# Basketball eigenspectra – applying principal component analysis to SportsVU data

In trying to think of things to do with sportsVU player-tracking data if I ever had the chance to work with it, one of the first things that came to mind was to create “eigenspectra”. So I was really excited when I saw that the raw data was available from github and I finally had the chance to give the idea a try.

What I mean by “eigenspectra” is taking the configuration of the players and/or the ball and applying principal components analysis (PCA) to them, then reconstructing any particular configuration as a linear combination of the top N principal components. This serves two purposes; (i) reducing the dimensionality of the space, so we can describe the configuration of players+ball with fewer coordinates and (ii) to illustrate something about the structure of the game.
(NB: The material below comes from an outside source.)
- InPO4 (I41/amd, No. 141): ML-DFT (r2SCAN) (remark: without LO-TO splitting) highest Γ-point phonon frequency 1113 cm⁻¹
- Na3AlF6 (Imm2, No. 44): ML-DFT (r2SCAN) (remark: without LO-TO splitting) highest Γ-point phonon frequency 649 cm⁻¹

The most basic introduction to PCA is usually given as a pair of correlated variables, as shown in this image (straight from wikipedia),

The principal components are new coordinates, shown as the arrows aligned with the data. Technically, they are derived by finding a coordinate system where the covariance matrix is diagonal, i.e. the measurements expressed in these coordinates are uncorrelated. The principal component where the data show the largest variance is the most important one, called the first component, and you work you’re way down in order of variance to the least important one. One way of thinking about their meaning is that, if you’re going to use one number to describe a point, you’re better off telling me where it lies along the long axis of the elliptical cloud of points then either x or y by itself.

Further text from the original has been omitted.